We have two great fears about Election Day 2004.
The first is that George W. Bush will be elected.
The second is that John Kerry will be elected.
Those fears are rooted in an understanding that the threats to global justice and world peace come not from a single person or party but from systems, and that no matter who is elected, those systems — empire and capitalism — remain in place. There is no hope for the long-term sustainability of human life on the planet if empire and capitalism are not replaced with more ecologically viable and humane ways of organizing political and economic life. And both Bush and Kerry are committed — by their words and deeds — to the maintenance of the capitalist empire.

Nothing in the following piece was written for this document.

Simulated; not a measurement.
{"formula": "ScAl7N8", "space_group": "Cm", "property": "a dopant's or impurity's charge states, levels and formation energy", "of": {"defect": "interstitial Cl"}, "series": ["Guests between the atoms in ScAl7N8 (Cm)", "Cl between the atoms in different crystals"], "results": {"r²SCAN": {"method": {"name": "r²SCAN supercell at one k-point, searched from several starting structures in PBEsol, corrected for its size, and set against HSE06's band edges, with the energies of the states that are stable or nearly so from a larger supercell of 128 atoms", "program": "VASP 6.6.1 for the supercells and the alignment of the band edges, and our DFT code for the host's permittivities, gap in HSE06 and competing phases, with our own scripts for the search, the relaxations and the size correction", "known_error": "As it's run here, against 10 measured levels of interstitials (all in Si or Ge), this method was 0.08 eV off on average, or 7% of the gap (18% at worst), where guessing mid-gap is 27% off. Any that it didn't find in the gap (2) count as at its edge. That passed our mark. The tests of the method as it's run here weren't blind: the calculation, and our rules for which values count, were refined after results on those cases had been seen, though nothing was fitted to them. Formation energies were checked only for 8 interstitial 3d metals in Si, and were 0.43 eV (16%) from measured ones on average, and mostly too low.", "formation_energies": "They are VASP's, all lowered by 0.01 eV, which is our DFT code's difference from it on single points at a charge of 0, each with its own elements. That is because VASP's PAW files here are lighter. At a charge of +4 the shifted energy still lies about 0.19 eV above our DFT code's."}, "values": {"host_band_gap_in_HSE06_eV": 5.35, "stable_charges": [4, 3, 2, 1, 0, -1], "transition_levels": [{"charges": "+4/+3", "above_valence_band_eV": 0.08, "below_conduction_band_eV": 5.27}, {"charges": "+3/+2", "above_valence_band_eV": 0.83, "below_conduction_band_eV": 4.51}, {"charges": "+2/+1", "above_valence_band_eV": 2.07, "below_conduction_band_eV": 3.28}, {"charges": "+1/0", "above_valence_band_eV": 2.27, "below_conduction_band_eV": 3.08}, {"charges": "0/-1", "above_valence_band_eV": 3.06, "below_conduction_band_eV": 2.29}], "formation_energy_with_fermi_level_at_valence_band_top_eV": {"+5": 2.62, "+4": 2.46, "+3": 2.53, "+2": 3.37, "+1": 5.43, "0": 7.7, "-1": 10.76}, "formation_energy_with_fermi_level_in_mid_gap_eV": 7.7, "growth_for_these_energies": {"favours_the_defect": "most", "chemical_potentials_from_elements_at_0_K_eV": {"Cl": -2.15}, "in_equilibrium_with": ["the phases into which the crystal would decompose, in its place", "N₂ gas at 1000 K and 1 bar", "solid ScN from the Materials Project", "solid ScCl₃ from the Materials Project"]}, "unpaired_electrons": {"+4": 1, "+3": null, "+2": 1, "+1": 0, "0": 1, "-1": 0}, "capture_of_a_carrier": {"charge_before": -1, "captures": "hole", "zero_phonon_line_eV": 3.06, "relaxation_energy_eV": 0.94, "mean_phonon_energy_meV": 65, "huang_rhys_factor": 14.5, "classical_barrier_to_nonradiative_capture_eV": 1.18, "emission_peak_if_radiative_eV": 2.11, "emission_width_at_300_K_eV": 0.63}}, "bader_charges": {"method": "Bader's partition of r²SCAN's density in our DFT code, on VASP's structures and spins, in units of e. They are usually much smaller than formal charges.", "by_the_cell's_charge": {"+4": {"guest": -0.93, "nearest_neighbours": [{"element": "Sc", "count": 1, "mean_charge": 1.86, "in_the_perfect_crystal": 1.87}, {"element": "Al", "count": 3, "mean_charge": 2.49, "in_the_perfect_crystal": 2.5}]}, "+3": {"guest": -0.96, "nearest_neighbours": [{"element": "Al", "count": 4, "mean_charge": 2.5, "in_the_perfect_crystal": 2.5}, {"element": "N", "count": 1, "mean_charge": -0.87, "in_the_perfect_crystal": -2.5}]}, "+2": {"guest": -0.98, "nearest_neighbours": [{"element": "Al", "count": 4, "mean_charge": 2.5, "in_the_perfect_crystal": 2.5}, {"element": "N", "count": 1, "mean_charge": -1.15, "in_the_perfect_crystal": -2.5}]}, "+1": {"guest": -0.27, "nearest_neighbours": [{"element": "N", "count": 1, "mean_charge": -1.59, "in_the_perfect_crystal": -2.34}]}, "0": {"guest": -0.79, "nearest_neighbours": [{"element": "Al", "count": 3, "mean_charge": 2.51, "in_the_perfect_crystal": 2.5}, {"element": "N", "count": 1, "mean_charge": -1.84, "in_the_perfect_crystal": -2.49}]}, "−1": {"guest": -0.99, "nearest_neighbours": [{"element": "Sc", "count": 1, "mean_charge": 1.87, "in_the_perfect_crystal": 1.87}, {"element": "Al", "count": 4, "mean_charge": 2.5, "in_the_perfect_crystal": 2.5}, {"element": "N", "count": 2, "mean_charge": -2.36, "in_the_perfect_crystal": -2.5}]}}}, "second_code": {"method": "Our DFT code repeated the stable states in r²SCAN as single points on VASP's structures and spins, with its own PAW files and its own energies of the elements. It then searched each for a lower electronic state, with the spin free and the atoms held. The structures, the band edges, any change in a larger supercell and any hydrogen-like estimate are taken from the first calculation, so those aren't checked.", "levels_above_valence_band": {"(+4/+3)": {"VASP_eV": 0.08, "dft_eV": 0.17, "difference_as_percent_of_the_gap": 1.8}, "(+3/+2)": {"VASP_eV": 0.83, "dft_eV": 0.87, "difference_as_percent_of_the_gap": 0.7}, "(+2/+1)": {"VASP_eV": 2.07, "dft_eV": 2.11, "difference_as_percent_of_the_gap": 0.8}, "(+1/0)": {"VASP_eV": 2.27, "dft_eV": 2.28, "difference_as_percent_of_the_gap": 0.2}, "(0/−1)": {"VASP_eV": 3.06, "dft_eV": 3.03, "difference_as_percent_of_the_gap": -0.5}}, "formation_energy_from_the_elements_in_mid_gap": {"VASP_eV": 5.56, "dft_eV": 5.55, "difference_as_percent": -0.1}, "search_by_charge": {"+4": "It found no state more than 0.05 eV lower.", "+3": "It found no state more than 0.05 eV lower.", "+2": "It found no state more than 0.05 eV lower.", "+1": "It found no state more than 0.05 eV lower.", "0": "It found no state more than 0.05 eV lower.", "−1": "It found no state more than 0.05 eV lower."}}, "g0w0": {"method": "Our DFT code ran G₀W₀ from r²SCAN, without spin–orbit coupling, on the host's own cell, with a k-mesh of 3×3×3, and on the defect's closed shells, with the supercell's 64 sites and one k-point. A closed shell's quasiparticle gives the level with the atoms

But which of these imperial capitalist candidates takes office in January 2005 is not irrelevant. There are differences between the two, and some of the differences aren’t inconsequential.
Bush and Kerry are both pro-war candidates, in the case of Iraq and in general. Kerry voted to give the president authorization for the war and remains committed to continuing the illegal occupation of Iraq. Both pledge virtually unconditional support to Israel in its brutal and illegal occupation of Palestine. The two candidates’ hawkish rhetoric on Latin America and the Caribbean is virtually indistinguishable. And both Bush and Kerry are committed to continuing to spend more than $400 billion on an insane military system that has little to do with national security and much to do with the maintenance of empire and corporate profits.
On foreign and military policy, Bush and Kerry differ mostly in style and strategy, not fundamental aims. Much is made of Kerry’s commitment to traditional alliance politics, which some have pointed out would likely be more effective in the long term than Bush’s go-it-alone strategy. If Kerry rebuilds U.S. alliances with other powerful states, especially in Europe, it might allow the empire to continue for a longer period.
But one can also imagine the ideologically fanatical neo-conservatives who run foreign policy in the Bush administration taking risks with war and nuclear weapons that more moderate Republicans and Democrats would not. It’s important to realize that many in the global south who are working for radical change want us to remove the Bush administration, with no illusions about the pathetic alternative Kerry offers. It would be arrogant for Americans with left/progressive politics to ignore that.
On domestic policy, the differences seem more pronounced. No one can mistake Kerry or the contemporary Democratic Party as being pro-union, pro-environment, or pro-civil rights, but they are less overtly hostile to those issues than the reactionaries who run the Republican Party. The Bush administration’s eagerness to eliminate social programs and erode civil liberties, along with the theocratic leanings of some Republicans, should keep us up nights.
In short, left/progressive people who reject the U.S. empire can find reasons to vote tactically for the removal of the Bush administration, which means voting for Kerry in swing states. We can acknowledge that the Bush administration — the actual people in power and the ideology that fuels them — are scary, and that the rest of the world is scared of them.
But a Kerry administration will not mean a shift in basic policy, at home or abroad. It likely will mean a slightly less psychotic commitment to a system that is unjust and unsustainable. That’s why we’ve been saying that while Nov. 2 is an important date for American politics, Nov. 3 is even more important.
We work in a grassroots antiwar and global-justice political group (www.thirdcoastactivist.org). We intend to get up the day after the election and continue the work of educating and organizing within our community to make clear the horrors of empire. We’re going to keep talking about the atrocity-generating machine that is the U.S. occupation of Iraq, no matter who is in office. We’re going to keep talking about the need for a dramatic transfer of resources from the global north to the global south, no matter who is in office. We’re going to keep talking about how deeply rooted systems of white supremacy and male supremacy help bolster the empire, no matter who is in office.
In short, we’re going to come together with others in the anti-empire movement and keep at it, understanding that progressive social change happens through movements, not politicians. We’re going to keep suggesting to people that we face a choice: Either we dismantle the empire from within, non-violently, or we will watch the empire collapse through violence from the outside.
If Americans are truly interested in justice — in the simple plea that maintaining a world in which half the people live on less than $2 a day is wrong, that such disparities are evil — then we have no choice but to join the movement to dismantle that empire.
But even if we care only about our own survival, the choice is the same. On Sept. 11, 2001, we got a glimpse of what it will look like when the empire collapses from the outside. That is the future that Bush and Kerry are offering. It is a future that — no matter which one of them is in office — we can try to make sure does not come to pass.